### Instructions to follow
Copy the data exactly from the line that contains "axial stress under" through the line that contains "MS1 results", keeping both end lines and leaving out everything else.

== Segment start ==

We ran PBEsol on YLiSSe (Cmm2) and found that its orientationally averaged electronic relative permittivity εr,∞ is 6.690 and its directionally averaged long-wavelength refractive index is 2.587. When Bi₂Sc₆SbS₃ (C2/m) is calculated with rMS-RPBEl, the computed bandgap energy is 0.00 eV. When GaB₄As₃Sb₂ (R3m) is calculated with HSE06, the computed bandgap energy is 0.00 eV. When KSrBiI6 (P312) is calculated with MACE-MPA-0 (machine-learned potential), the softest optical mode frequency at q = 0 (negative if unstable) is 13.87 cm^-1. When ordered Mg₀.₅Cd₀.₅O (I-42d) is calculated with r2SCAN, the softest optical mode frequency at q = 0 (negative if unstable) is 101.9 cm^-1, the lattice thermal conductivity (κxx + κyy + κzz)/3 at 300 K is 13.01 W/mK and the isotropic average of the lattice thermal conductivity tensor at 300 K in the absence of isotopic disorder is 13.57 W/mK. We ran PET-OMAD-S (machine-learned potential) on hafnium germanate (HfGeO₄) (P-42₁m) and found that its bulk modulus B is 216 GPa. Measurements on HfGeO4 (I41/a) find a bulk modulus of 242 GPa (high-pressure angle-dispersive powder X-ray diffraction). We ran LDA on MgS (P42/mnm) and found that its atomic volume is 22.9 Å³ per atom. When MgS (Fm-3m) is measured, the volume is 17.61 Å³/atom (diffraction). We ran PET-OMat-S (machine-learned potential) on Cu4MnSe4 (I-42m) (at 16 GPa) and found that its atomic volume is 16.6 Å³ per atom. When lithium orthotantalate (Li₃TaO₄) (I-42m) is calculated with r2SCAN, the ρ_calc is 4.867 g/cm3, the average nearest-neighbor distance is 1.901 Å, the unit-cell parameter a is 4.510 Å, the unit-cell parameter c is 8.914 Å and the average of the 4 shortest interatomic distances from the Ta site is 1.855 Å. We ran rSCAN on Cu3Al (P63/mmc) and found that its computed bandgap energy is 0.00 eV. When SrMgAl4 (P6/mmm) is calculated with PBEsol+D3, the near-Fermi-level density of states (DOS, window half-width ≈ 0.2 eV) is 0.504 states/eV per atom. We ran HSE06 on ordered Hg₀.₆Zn₀.₄Se₀.₄Te₀.₆ (Imm2) and found that its computed bandgap energy is 0.35 eV. We ran HISS on BiNa₃Se₄ (Cmmm) (remark: doubtful) and found that its near-Fermi-level density of states (DOS, window half-width ≈ 0.2 eV) is 0.317 states/eV per atom. We ran MS-B86bl on Al₂In₃N₄As (R3m) and found that its computed bandgap energy is 0.00 eV. We ran OFR2 on Zr2AgAs4 (P-4m2) and found that its near-Fermi-level density of states (DOS, window half-width ≈ 0.2 eV) is 0.186 states/eV per atom. We ran PBEsol on Ga₄In₂AsP₃Sb₂ (C2) and found that its Voigt–Reuss–Hill shear modulus is 32.79 GPa, its E_Hill is 83.69 GPa, its νH is 0.276, its hardness (Vickers, empirical estimate) is 4.952 GPa, its longitudinal wave speed cL in a polycrystal is 4.553 km/s and its shear sound speed (polycrystalline) is 2.533 km/s. When Cu₂AgFrTeSe (C2/m) (2 + 2 superlattice) is calculated with r2SCAN, the hole effective mass (harmonic mean over directions) is 0.614 m_e. We ran LDA on AgYTe₂ (P2/m) and found that its computed lowest direct bandgap is 0.879 eV. When Ag3ScCl6 (R-3) is calculated with PBEsol (remark: doubtful), the hole effective mass (harmonic mean over directions) is 0.998 m_e. When CuYBaSe₃ (Cmcm) is calculated with r²SCAN+D3(BJ), the formation energy is -1.86 eV/atom. When SnPd₂Au₂Sb (R3m) is calculated with HSE06, the formation energy is -0.23 eV/atom. We ran PET-OMAD-S (machine-learned potential) on In2Ga2N3As (Pmm2) (+1.2% biaxial strain in the (010) plane) (remark: without LO-TO splitting) and found that its ω_max(Γ) is 548 cm^-1. We ran PBEsol on ordered Cd₀.₆Hg₀.₂Zn₀.₂S₀.₂Te₀.₈ (Cm) and found that its formation energy is -0.36 eV/atom. We ran r2SCAN on ordered VMo₀.₅W₀.₅ (Pmmm) and found that its computed bandgap energy is 0.00 eV. When La₄C₄SO₃ (Cm) is calculated with r²SCAN+D3(BJ) (remark: doubtful: it includes the strain energy of another functional's geometry), the E_mix (ref. LaCO and LaCS, both C2/m) is 97.75 meV/atom. We ran HISS on CaCu2Zn2B (P4/mmm) and found that its near-Fermi-level density of states (DOS, window half-width ≈ 0.2 eV) is 0.198 states/eV per atom, its Voigt–Reuss–Hill shear modulus is 44.55 GPa, its E_Hill is 114.2 GPa, its elastic stiffness constant C11 is 203.4 GPa, its elastic stiffness constant C12 is 21.33 GPa and its elastic stiffness constant C13 is 45.75 GPa. We ran MACE-MPA-0 (machine-learned potential) on VAg₂PO₆ (C2/m) (-1% biaxial strain in the (010) plane) and found that its atomic volume is 13.1 Å³ per atom. Experiment gives unstrained VAg2PO6 (C2/m) a volume of 12.33 Å³/atom (diffraction). We ran SevenNet-l3i5 (machine-learned potential) on Pd₃Mo (R-3m) (+2.25% shear strain between [1-100] and [11-20]) (remark: without LO-TO splitting) and found that its ω_max(Γ) is 225 cm^-1. When GaCaSi (Pmmm) is calculated with r2SCAN, the ρ_calc is 3.562 g/cm3, the average nearest-neighbor distance is 2.641 Å, the unit-cell parameter a is 4.104 Å, the cell length b is 4.406 Å, the unit-cell parameter c is 7.111 Å and the average of the 12 shortest interatomic distances from the Ca site is 3.236 Å. When InBiTe2 (R3m) is calculated with rSCAN, the formation energy is -0.24 eV/atom. We ran r2SCAN on Ti₅Te (Cmmm) (at 4 GPa) and found that its near-Fermi-level density of states (DOS, window half-width ≈ 0.2 eV) is 1.135 states/eV per atom. When Ta2WSiC4 (P3m1) is calculated with r2SCAN, the near-Fermi-level density of states (DOS, window half-width ≈ 0.2 eV) is 0.458 states/eV per atom.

Simulation summary

## HfSe2 (No. 166)
r²SCAN+D3(BJ) results
volume per atom: 25.7 Å3/atom

## RbIBr6 (R-3m)
PET-MAD-S 1.6 (machine-learned potential) results
elastic stiffness coefficient c44: 10.70 GPa
Poisson's ratio (Voigt–Reuss–Hill average): 0.296
longitudinal sound velocity vl (polycrystalline): 2.139 km s⁻¹
vt (polycrystal): 1.152 km s⁻¹
Debye temperature (elastic): 112.7 K

## C6H8As2O4 (P21/c)
rVV10 results
calculated bandgap energy: 0.00 eV

## Hf6VSb2 (No. 189), shear strain of +5.4% between the [1-100] and [0001] directions
MACE-MPA-0 (machine-learned potential) results
E(ε) − E(0): 13.57 meV atom⁻¹
shear stress component: 3.774 GPa

## Kr (No. 229)
r²SCAN+D4 results
volume per atom: 46.9 Å3/atom

## RbKZnS (F-43m)
DFT-HSE06 results
elastic stiffness coefficient c44: 8.62 GPa
Poisson's ratio (Voigt–Reuss–Hill average): 0.301
longitudinal sound velocity vl (polycrystalline): 3.116 km s⁻¹
vt (polycrystal): 1.661 km s⁻¹
Debye temperature (elastic): 175.5 K

## H8NC3Cl (No. 14), [010] axis strained uniaxially by -1.2%
DFT-HSE06 results
calculated smallest direct gap: 7.152 eV
mh* (harmonic average over directions): 3.398 m_0

## Cu3AsS4 (I-42m), at 3 GPa
DFT-PBEsol results
calculated bandgap energy: 0.00 eV
observed: Cu3AsS4 (I-42m) at ambient pressure: band gap 1.2 eV

## Sc2MnCo3 (P-3m1)
PET-OMat-S (machine-learned potential) results
elastic stiffness coefficient c44: 57.64 GPa
Poisson's ratio (Voigt–Reuss–Hill average): 0.291
longitudinal sound velocity vl (polycrystalline): 5.605 km s⁻¹
vt (polycrystal): 3.045 km s⁻¹
Debye temperature (elastic): 419.8 K

## NbS2 (No. 166), [11-20] axis strained uniaxially by -2%
rVV10 results
DOS near EF (about ±0.2 eV): 0.624 states/eV per atom
mean Fermi velocity ⟨vF⟩: 4.201 10⁵ m/s
E(ε) − E(0): 3.212 meV atom⁻¹
axial stress under uniaxial loading (tensile positive): -2.671 GPa

## Sb2SSe2 (No. 164)
rev-vdW-DF2 results
polycrystalline shear modulus in the Voigt-Reuss-Hill approximation: 16.67 GPa
Young's modulus (Voigt–Reuss–Hill average): 43.16 GPa
elastic stiffness coefficient c11: 82.44 GPa
elastic stiffness coefficient c12: 27.45 GPa
elastic stiffness coefficient c13: 18.57 GPa
elastic stiffness coefficient c33: 41.40 GPa

## Ga4Al4Sb5As3 (No. 156), (11-20) biaxial strain, ε∥ = -2.25%, ε⊥ = 0
optPBE-vdW results
E(ε) − E(0): 11.69 meV atom⁻¹
mean in-plane stress σ∥ (positive = tensile): -3.087 GPa

## Ni3CuAl4 (P2/m)
DFT-PBEsol results
volume per atom: 12.2 Å3/atom

## ordered In0.25Al0.75S (No. 186), (0001) in-plane biaxial strain of +2%
MS1 results
calculated smallest direct gap: 2.662 eV

## FePdNi (C2/m)
mBEEF results
volume per atom: 12.5 Å3/atom

## Mg2Zn3SSe4 (R3m), -3% biaxial strain in the (10-10) plane
DFT-r2SCAN results
unit-cell parameter c: 48.28 angstrom
mass per unit volume: 4.357 g/cm³
⟨dNN⟩: 2.416 angstrom
shortest Zn–X distance (X in the first shell): 2.303 angstrom
maximum distance from Zn to its first-shell neighbors: 2.464 angstrom
lattice strain Δd/d0 of the (10-10) planes: 2.753 %

## Pb2Mg2SSe3 (No. 99), at a pressure of 1.5 GPa
DFT-HSE06 results
calculated smallest direct gap: 1.515 eV

## RuO2 (C2/m), -0.5% biaxial strain in the (001) plane
DFT-PBEsol results
DOS near EF (about ±0.2 eV): 0.534 states/eV per atom
E(ε) − E(0): 0.470 meV atom⁻¹
mean in-plane stress σ∥ (positive = tensile): -1.121 GPa

## Co5Cu2 (Immm)
PET-OMat-S (machine-learned potential) results
polycrystalline shear modulus in the Voigt-Reuss-Hill approximation: 76.47 GPa
Young's modulus (Voigt–Reuss–Hill average): 200.7 GPa
Poisson's ratio (Voigt–Reuss–Hill average): 0.312
longitudinal sound velocity vl (polycrystalline): 5.580 km s⁻¹
vt (polycrystal): 2.915 km s⁻¹
Debye temperature (elastic): 435.0 K

## BaAl2ZrO6 (No. 14), at a pressure of 5 GPa
DFT-r2SCAN results
unit cell dimension a: 5.433 angstrom
b lattice parameter: 5.141 angstrom
unit-cell parameter c: 10.46 angstrom
mass per unit volume: 4.772 g/cm³
⟨dNN⟩: 1.855 angstrom
shortest Zr–X distance (X in the first shell): 1.996 angstrom

## ScZr3Cu4 (No. 139), 42% unlike-species pairs, I4/mmm ordering
DFT-PBEsol results
heat of formation: -0.14 eV atom⁻¹

## Sn2Pb2SSe3 (No. 156)
DFT-PBEsol results
CBM effective mass: 0.19 m_0

## H8Co3P2O12 (No. 14)
r²SCAN+rVV10 results
calculated bandgap energy: 1.59 eV

## ScNbMnFe (P-43m)
TM results
DOS near EF (about ±0.4 eV): 0.983 states/eV per atom
spin polarisation of the electronic states near the Fermi level: -6.22 %
largest atomic spin magnetic moment: 0.079 μB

Calculated properties

rev-vdW-DF2 predicts that TiNF (titanium nitride fluoride) [Pmmn] has a magnetic moment of 0.00 μB/atom. DFT-r2SCAN gives Au4C9Pt2Ti12 [P-3m1] a mean atomic volume of 12.5 Å3/atom. r²SCAN+rVV10 gives Cs2CuLiMg2Te4 [C222] a mean atomic volume of 32.0 Å3/atom. DFT-HSE06 predicts that InIrLiTa [F-43m] has a computed bandgap energy of 1.56 eV. DFT-r2SCAN predicts that B2Ir2Ru (0001) [P6_3/mmc] has an E_surf of 2.23 J/m^2. DFT-r2SCAN gives Lu5N20Pd4Zr10 (112) [C2/m] an E_surf of 1.54 J/m^2. r²SCAN+rVV10 predicts that Bi2OSr3 [Cmcm] has a particle elongation (Gibbs–Wulff construction) of 1.02, a flatness of the equilibrium crystal habit of 1.18, a fraction of the Wulff shape covered by the predominant {hkl} family of 21 %, an area-averaged γ of the equilibrium crystal shape (ECS) of 0.67 J/m^2, a formation energy at a particle size of 5 nm of -1.503 eV/atom and a Wulff crystal sphericity of 0.95. r²SCAN+U gives GeO24V5Y6 [I-4m2] a mean atomic volume of 13.4 Å3/atom. DFT-r2SCAN predicts that HfNa8O18Si6 [R-3m] has a mean atomic volume of 12.2 Å3/atom. DFT-r2SCAN predicts that Au2Ca5Tl4 (310) [Pbam] has a workfunction of 3.32 eV. BEEF-vdW, on RPBE's structures predicts that Hf3S (010) [Cmcm] has a H adsorption energy (BEEF-vdW) of -1.09 eV. DFT-r2SCAN predicts that B2GaMo2 [P4/mbm] has a magnetic moment of 0.00 μB/atom. DFT-r2SCAN predicts that ordered Co3Ge0.4Si0.6 [P4/mmm] has a density of 8.30 g cm⁻³, a decomposition energy ΔE_d (compound minus competing phases) of 37 meV atom⁻¹, a cohesive energy (E_coh) of 4.76 eV/atom and a N(E_F) of 0.57 per eV per atom. optB86b-vdW predicts that Pa2Te9Th [P-1] has a magnetic moment of 0.00 μB/atom. DFT-r2SCAN predicts that wadeite-type O9Rb2Si3Ti has a density of 3.60 g cm⁻³, a decomposition energy ΔE_d (compound minus competing phases) of -36 meV atom⁻¹ and a cohesive energy (E_coh) of 6.02 eV/atom. DFT-r2SCAN predicts that NiPt3Si4 (10-2) [P2_1/m] (spin-paired calculation) has a workfunction of 4.98 eV. DFT-r2SCAN gives CoNi2Cu4 [R-3m] a modulus of rigidity (G) of 74 GPa and an E-modulus of 197 GPa. r²SCAN+rVV10 gives AlF31Mg3OZn12 [Cm] a density of 4.62 g cm⁻³, a decomposition energy ΔE_d (compound minus competing phases) of 19 meV atom⁻¹ and a cohesive energy (E_coh) of 4.15 eV/atom. DFT-HSE06 gives BiCo2SbS2 [P21] a computed smallest direct gap of 1.31 eV. DFT-r2SCAN gives PtSi2 [Pnnm] (element: Pt) an E_surf for the lowest-energy termination of the most easily formed face of 0.87 J/m^2, a work function of the most stable termination of the lowest-energy surface of 4.87 eV and a top-view Pt coverage of the most stable facet of 32 %. r²SCAN+rVV10 gives TaOBr3 (tantalum oxytribromide) [C2/m] a modulus of rigidity (G) of 17 GPa and an E-modulus of 41 GPa. DFT-r2SCAN predicts that Pd2SiY (101) [Pnma] has an E_surf of 1.43 J/m^2. r²SCAN+rVV10 predicts that wurtzite indium arsenide has a modulus of rigidity (G) of 28 GPa and an E-modulus of 72 GPa. Measurements on InAs (F-43m) find a shear modulus of 28 GPa and a Young's modulus of 74 GPa. r²SCAN+rVV10 gives H2MoN4Os [Pm] a formation energy per atom of -0.15 eV/atom. DFT-r2SCAN predicts that the (310) surface of Zr4N5 [I4/m] has a workfunction of 2.67 eV. DFT-r2SCAN predicts that ordered CsMg0.7Zn0.3As [C222] has a density of 4.48 g cm⁻³, a decomposition energy ΔE_d (compound minus competing phases) of 10 meV atom⁻¹ and a cohesive energy (E_coh) of 2.47 eV/atom. DFT-r2SCAN predicts that La3NSn [Cmcm] (remark: the magnetic order is undecided) has a magnetic moment of 0.18 μB/atom. B3LYP predicts that Cu16Ge7S32ThZn8 [Cm] has a formation energy per atom of -0.64 eV/atom. DFT-r2SCAN gives La4Y2Cu3P3O6 [Cmc21] a B_0 of 117 GPa. DD-r²SCANH with spin-orbit coupling predicts that defect chalcopyrite CdIn2Te4 [I-4] has a computed bandgap energy of 1.61 eV. When it is measured, the band gap is 1.15 eV (indirect). DFT-r2SCAN gives the (0001) surface of Mn2Os3Si [P-62m] a meta-GGA (r2SCAN) adsorption energy for *O of -1.00 eV, a meta-GGA (r2SCAN) adsorption energy for *N of -1.34 eV and an E_ads(N) − E_ads(O) (r2SCAN) of -0.34 eV. DFT-r2SCAN predicts that Pt3S8Ta4Te6 [P-3] has a density of 7.82 g cm⁻³, a decomposition energy ΔE_d (compound minus competing phases) of 7 meV atom⁻¹, a cohesive energy (E_coh) of 4.94 eV/atom and a N(E_F) of 0.25 per eV per atom.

{"compound": "Ir3Si", "space_group": "Pm-3m", "system": "on the lattice of Ni3Si", "method": "GGA-PBEsol", "average DOS within approximately ±0.2 eV of the Fermi level [states/eV per atom]": 0.683, "mean Fermi velocity ⟨vF⟩ [10⁵ m/s]": 3.989}
{"compound": "monoclinic Al3B5N8", "space_group": "C2", "method": "BLYP", "remark": "doubtful", "hole effective mass mh* harmonically averaged over directions [mₑ]": 1.458}
{"compound": "orthorhombic tungsten titanium oxide WTiO4", "space_group": "Cmmm", "system": "at 2 GPa", "method": "r²SCAN", "average DOS within approximately ±0.2 eV of the Fermi level [states/eV per atom]": 0.583}
{"compound": "Ruddlesden-Popper Sr2TiO4", "space_group": "I4/mmm", "system": "at 15 GPa", "method": "rigid-ion Morse (force field)", "lowest q = 0 optical phonon frequency ν_opt (minus sign if imaginary) [cm-1]": 123.0}
{"compound": "SiGe5N8", "space_group": "Pm", "system": "-2% biaxial strain in the (010) plane", "method": "PBE+D3(BJ)", "electron effective mass [mₑ]": 0.31}
{"compound": "CaPbTi2O6", "space_group": "P4mm", "method": "GGA-PBEsol", "E_f [eV/atom]": -2.82}
{"compound": "AgCu4Al5", "space_group": "C2/m", "method": "r²SCAN", "cell length a [Å]": 12.25, "b [Å]": 4.062, "cell length c [Å]": 7.041, "mass per unit volume [g cm⁻³]": 5.706, "mean nearest-neighbour (NN) spacing [Å]": 2.480, "conventional unit cell angle β [degrees]": 124.4}
{"compound": "trigonal TiSi3C3Sn", "space_group": "P3m1", "method": "r²SCAN+rVV10", "E_f [eV/atom]": 0.29}
{"compound": "hexagonal cesium titanium chloride CsTiCl3", "space_group": "P6_3/mmc", "method": "PET-OMat-S (machine-learned potential)", "E_f [eV/atom]": -1.87, "observed": "formation enthalpy -245.7 kcal/mol, or -2.131 eV/atom"}
{"compound": "HfTaSi", "space_group": "Amm2", "system": "+3% uniaxial strain along [010], other dimensions held", "method": "GGA-PBEsol", "average DOS within approximately ±0.2 eV of the Fermi level [states/eV per atom]": 0.742}
{"compound": "Hf3ZrCN3", "space_group": "R3m", "system": "+1% uniaxial strain along [0001]", "method": "GGA-PBE", "mean lateral strain ε_lat [%]": -0.251}
{"compound": "rhombohedral NbBSi2", "space_group": "R3m", "system": "+1.5% biaxial strain in the (0001) plane", "method": "WC", "average DOS within approximately ±0.2 eV of the Fermi level [states/eV per atom]": 0.448, "mean Fermi velocity ⟨vF⟩ [10⁵ m/s]": 5.069}
{"compound": "CaH2O2", "system": "isolated sheet, +3% biaxial strain in its plane", "method": "GGA-PBE", "valence band maximum below the vacuum level [eV]": 4.92}
{"compound": "cubic cobalt nitride Co4N", "space_group": "Pm-3m", "method": "DFT-LDA", "average DOS within approximately ±0.2 eV of the Fermi level [states/eV per atom]": 1.389, "spin polarization P close to the Fermi level [%]": -74.86, "largest on-site spin moment [μB]": 1.865, "observed": "Co4N (Pm-3m): ordered moment 1.48 μB (film, for Co, 300 K, XMCD)"}
{"compound": "B2NP", "space_group": "P-6m2", "method": "DFT-LDA", "K0 [GPa]": 97}
{"compound": "orthorhombic SnSi2Ge3", "space_group": "C222", "method": "PET-OMat-S (machine-learned potential)", "arithmetic mean of the Voigt and Reuss shear moduli [GPa]": 41.30, "E_Hill [GPa]": 100.7}
{"compound": "cristobalite-type BPO4", "space_group": "I-4", "method": "r²SCAN", "mean atomic volume [Å3/atom]": 10.5, "observed": "volume 10.38 Å³/atom (diffraction)"}
{"compound": "monoclinic calcium gold nickel germanide Ca6Au14NiGe7", "space_group": "Pm", "method": "GGA-PBE", "calculated k-mesh bandgap (can be wider than the actual bandgap, values under 0.1 eV given as 0) [eV]": 0.00}
{"compound": "rhombohedral perovskite KNbO3", "method": "GGA-PBE", "E_f [eV/atom]": -2.52, "observed": "KNbO3 (orthorhombic perovskite, Amm2): formation enthalpy -1336 kJ/mol (powder, 298 K, oxide melt solution calorimetry with thermochemical cycle)"}
{"compound": "W2MoO9", "space_group": "Cmmm", "method": "GGA-PBE", "arithmetic mean of the Voigt and Reuss shear moduli [GPa]": 110.6, "E_Hill [GPa]": 273.0}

== Segment end ==

### Written answer
axial stress under uniaxial loading (tensile positive): -2.671 GPa

## Sb2SSe2 (No. 164)
rev-vdW-DF2 results
polycrystalline shear modulus in the Voigt-Reuss-Hill approximation: 16.67 GPa
Young's modulus (Voigt–Reuss–Hill average): 43.16 GPa
elastic stiffness coefficient c11: 82.44 GPa
elastic stiffness coefficient c12: 27.45 GPa
elastic stiffness coefficient c13: 18.57 GPa
elastic stiffness coefficient c33: 41.40 GPa

## Ga4Al4Sb5As3 (No. 156), (11-20) biaxial strain, ε∥ = -2.25%, ε⊥ = 0
optPBE-vdW results
E(ε) − E(0): 11.69 meV atom⁻¹
mean in-plane stress σ∥ (positive = tensile): -3.087 GPa

## Ni3CuAl4 (P2/m)
DFT-PBEsol results
volume per atom: 12.2 Å3/atom

## ordered In0.25Al0.75S (No. 186), (0001) in-plane biaxial strain of +2%
MS1 results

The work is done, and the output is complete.